I took the bus downtown and walked to work and saw that everything was grey. I mean, it’s always been that color, but after drinking in brilliant blue for a week, it came as a shock. And then the list of daily items starts running through your head, everything that should get done, all the worries and preoccupations. Paradise lost, indeed.
One of our first evenings in Hawaii, we went to a luau and ended up having drinks afterwards with the dancers (you know, as one does). We were chatting with a couple of the guys, asking them about life on the islands, how they spend their days.
Said one of the gentlemen: “I swim, surf, play beach volleyball, dance at night… you know, just live my life.”

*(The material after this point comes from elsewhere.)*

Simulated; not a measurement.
{"formula": "Cs5RbCl6", "space_group": "C2/m", "property": "relaxed structure and formation energy", "method": {"name": "r²SCAN+rVV10", "program": "dft"}, "notes": ["A learned potential took the relaxation's first steps, and DFT finished it. No distortion of lower symmetry was looked for, except any that an order of spins or orbitals brings, so the crystal may be unstable against one.", "The hull is built from a list of measured and predicted phases of these elements, in the same method. Most of those were relaxed by a learned potential and then loosely by DFT, which in a few left the potential's cell as it was.", "A label such as Cs1 counts that element's sites, in the structure's order.", "The formation energy is relative to bcc Cs, bcc Rb and Cl₂ molecules.", "Our list of phases has no other structure of this formula, so none was compared.", "The gap of a halide in r²SCAN+rVV10 is typically 25 to 35% too narrow, by our tests."], "structure": {"cell": {"a": 8.41, "b": 14.554, "c": 8.4, "beta": 109.49}, "sites": [["Cs", "2a", 0, 0, 0], ["Cs", "4g", 0, 0.3304, 0], ["Cs", "4h", 0, 0.1658, 0.5], ["Rb", "2d", 0, 0.5, 0.5], ["Cl", "4i", 0.2598, 0, 0.7464], ["Cl", "8j", 0.2423, 0.3385, 0.7432]], "relaxed_in": "r²SCAN+rVV10", "before_relaxation": {"source": "a calculated one from the Alexandria database", "space_group": "C2/m", "cell": {"a": 8.588, "b": 14.869, "c": 8.587, "beta": 109.5}, "sites": [["Cs", "2a", 0, 0, 0], ["Cs", "4g", 0, 0.3328, 0], ["Cs", "4h", 0, 0.1664, 0.5], ["Rb", "2d", 0, 0.5, 0.5], ["Cl", "4i", 0.2571, 0, 0.7441], ["Cl", "8j", 0.2443, 0.3375, 0.7455]]}}, "values": {"formation_energy_eV_per_atom": -2.295, "energy_above_hull_meV_per_atom": 36, "cohesive_energy_eV_per_atom": 3.34, "band_gap_eV": 5.43, "gap_is_direct": false, "least_direct_gap_eV": 5.44, "density_g_per_cm3": 3.3, "volume_Å3_per_atom": 40.38, "magnetic_order": "none", "dimensions_of_bonding": 3, "is_polar": false, "nearest_neighbours_Å": {"Rb–Cl": 3.33, "Cs–Cl": 3.43}, "neighbours": {"Cs1": "6 Cl (4 at 3.43 and 2 at 3.52 Å) [CsCl₆ octahedron, angles 87 to 93°]", "Cs2": "6 Cl (2 at 3.43, 2 at 3.44 and 2 at 3.50 Å) [CsCl₆ octahedron]", "Cs3": "6 Cl at 3.44 Å [CsCl₆ octahedron]", "Rb": "6 Cl (4 at 3.33 and 2 at 3.34 Å) [RbCl₆ octahedron]", "Cl1": "1 Rb at 3.34 Å and 5 Cs (4 at 3.44 and 1 at 3.52 Å)", "Cl2": "1 Rb at 3.33 Å and 5 Cs (2 at 3.43, 2 at 3.44 and 1 at 3.50 Å)"}, "lowest_mixture_of_other_formulas": [{"formula": "CsCl", "space_group": "Pm-3m", "share_of_atoms": 0.833, "formation_energy_eV_per_atom": -2.341, "structure_is_from": "the Materials Project"}, {"formula": "RbCl", "space_group": "Pm-3m", "share_of_atoms": 0.167, "formation_energy_eV_per_atom": -2.282, "structure_is_from": "the Materials Project"}], "energy_above_that_mixture_meV_per_atom": 36}, "notes_on_the_results": {"notes": ["The RbCl in the mixture lies 5 meV per atom below its usual form, which is in space group Fm-3m (COD 9009736).", "The relaxed crystal is itself among the listed phases, one from Alexandria.", "No moments survive from a start with parallel spins.", "The band gap is indirect, from the zone-boundary point k = (0, 1, 0) to Γ. The least direct gap lies at Γ. Here k is in the reciprocal axes of the conventional cell."], "on_the_method": {"known_error": "On compounds with a large volume per atom in our tests, it missed measured formation enthalpies by 0.06 eV per atom and volumes by 1.7% on average. Its competing phases and elements may have used any of our builds. Put on one zero, their energies agreed within 0.13 meV per atom in nine of ten, but about one magnetic run in fifty ended in another state."}}, "run_times": {"relaxation_and_ground_state": ["The learned potential PET-MAD, first guess at the structure, which DFT may not use (12 atoms): 11 s on 4 vCPUs (Intel Xeon).", "r²SCAN+rVV10 single point (12 atoms, 3×3×3 k-mesh, spin-polarised): 28 s on 4 vCPUs (Intel Xeon).", "r²SCAN+rVV10 relaxation, 2 runs (12 atoms): 7 s (100 k-points, 2 steps) and 9 s (3×3×3 k-mesh, 5 steps) on 16 vCPUs (AMD EPYC).", "r²SCAN+rVV10 single point with band energies, 2 runs (12 atoms, 3×3×3 k-mesh): 6 s (bands at 48 k-points) and 8 s (bands at 75 k-points) on 16 vCPUs (AMD EPYC).", "Together these used 11 vCPU-minutes."]}}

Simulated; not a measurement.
{"formula": "La2Ir5AlB2", "space_group": "P4/mbm", "property": "optical response and colour of a metal", "method": {"name": "r²SCAN", "program": "dft", "known_error": "In our tests on 21 metals, its reflectance near 633 nm missed the measured one by 4 percentage points in the median, but by 19 to 28 in copper, TiN and AuAl₂, and in an earlier test by 38 in VN."}, "notes": ["The spectrum is that of independent particles, without local fields or spin–orbit coupling. The free electrons' damping isn't calculated, but taken as 0.1 eV. The transitions between bands are smeared by 0.1 eV, and their lifetimes, which would smooth peaks and dips, are left out.", "A reflectance is a flat surface's at normal incidence, and the colour is that of its mirror reflection in daylight. They and ε are means over polarisations. The film is free-standing and has that mean ε, and the sunlight is AM1.5G. The sphere is far smaller than the wavelength, and a value for a range is a mean over photon energy.", "r²SCAN misplaces the f levels of La, so the transitions from or to them are unreliable.", "The lowest plasmon is taken as the first energy at which ε₁ rises through zero with an ε₂ under 2, or under 5 if that zero is sharp. The strongest peak of energy loss can lie far higher. Over 8 eV ε₁ often grazes zero, so the plasmon can be many eV wide, and another zero could have counted. Its energy hasn't been tested against measurement."], "structure": {"cell": {"a": 9.889, "c": 3.146}, "sites": [["La", "4g", 0.1791, 0.6791, 0], ["Ir", "2c", 0, 0.5, 0.5], ["Ir", "8j", 0.067, 0.2244, 0.5], ["Al", "2a", 0, 0, 0], ["B", "4g", 0.3809, 0.8809, 0]], "relaxed_in": "r²SCAN", "starting_structure": "a guess, made by putting other elements into a known structure and scaling its cell"}, "values": {"unscreened_plasma_energy_of_free_electrons_eV": 3.43, "least_unscreened_plasma_energy_over_polarisations_eV": 3.11, "polarisation_of_plasmon_and_onset": "along c", "lowest_plasmon_eV": 13.9, "interband_onset_eV": null, "reflectance_percent": {"450 nm": 44, "550 nm": 47, "633 nm": 48, "650 nm": 48}, "permittivity_at_633_nm": {"ε1": 7.0, "ε2": 18}, "interband_ε2": {"0.5 eV": 48, "0.75 eV": 42, "1 eV": 26, "1.25 eV": 17, "1.5 eV": 17, "2 eV": 17, "3 eV": 14, "5 eV": 13}, "colour_CIELAB": {"L*": 74, "a*": -1, "b*": 3, "C*": 3}, "sunlight_absorbed_by_an_opaque_piece_percent": 49, "daylight_through_a_10_nm_film_percent": 26, "width_of_hyperbolic_range_eV": 0.0, "absorption_of_a_small_sphere_in_water_um2_per_um3": {"400 to 700 nm": 12, "700 to 1350 nm": 5.9}, "mean_interband_ε2_from_800_to_2500_nm": 29}, "ground_state": {"method": "r²SCAN", "program": "dft", "energy_above_hull_meV_per_atom": 236, "magnetic_order": "none"}, "notes_on_the_results": {"notes": ["The free electrons' plasma energy is 3.43 eV (3.1 across c and 4.0 along c). The plasmon is given for light polarised along c, where the crystal conducts best. That polarisation's ε₁ first rises through zero at 1.14 eV, but with an ε₂ of 8.0 that is too damped to count as a plasmon. The lowest zero that is sharp, or has little loss, is the plasmon at 13.90 eV.", "For light polarised along c, the ε₂ of the transitions between bands is already over 1 at 0.3 eV, the lowest energy that is looked at, so no onset is given. A clear window, in which it stays under 1 just above the plasmon, is looked for only where the plasmon lies under 5 eV.", "At 633 nm, depending on the polarisation, it reflects 50% across c and 43% along c, a contrast of 7 points.", "Between 0.5 and 5 eV, a small sphere of it in water absorbs with its most prominent peak at 1.13 eV, where its cross-section for each volume is 7.3 μm² per μm³ and ε is −0.59 + 8.2i for the polarisation that absorbs most. By 5 eV that cross-section has risen further, to 35. The sphere's plasmon needs ε₁ near −3.5 and a small ε₂.", "From 0.43 eV to 0.86 eV, ε₁ is negative for one polarisation and positive for another, and that is the widest of several such stretches. But to count as hyperbolic it has to be larger in size than ε₂ in both, and no such range is 0.05 eV wide. Within that stretch it comes nearest at 0.61 eV, where ε is 9.4 + 55i across c and −33 + 39i along c."]}, "run_times": {"this_property": ["r²SCAN single point with independent-particle optics (20 atoms, 224 k-points, 112-point k-mesh for the optics, 311 bands, k·p interpolation between the k-points): 3.4 min on 4 vCPUs (AMD EPYC)."]}}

Oh yes. Why didn’t I ever think of that.
I mean, really, it’s easy to get bitter. For all the dreaming of picking up and moving to a tropical island — for most of us, it’s not feasible (or even really desirable when we take a step back and think about it). And I don’t think that’s the solution anyway. Maybe what we love about paradise — what we crave about it — is the simple idea that invades our brains while we’re there: not everything matters.
Not everything matters. Not everything is a big deal. Do what you love, do what makes you happy, and don’t get caught up in the rest.
We saw dolphins leap with what could only be described as joy. We saw humpback whales breach. A sea turtle and I regarded one another quietly under the waves. And it all makes you feel… well, small. Remarkably unnoticed. But it’s not a bad thing. It reaffirms the fact that you’re a small piece of a big world, something more vast and complex than you could ever imagine.
You never want to board that plane. But the dream always ends and we wake up to reality. And you know what? Reality is ok, too. Last night I sat in the backyard and read a beer* and watched the evening sun play on the hawthorn tree. Find the things you love, and let the rest go.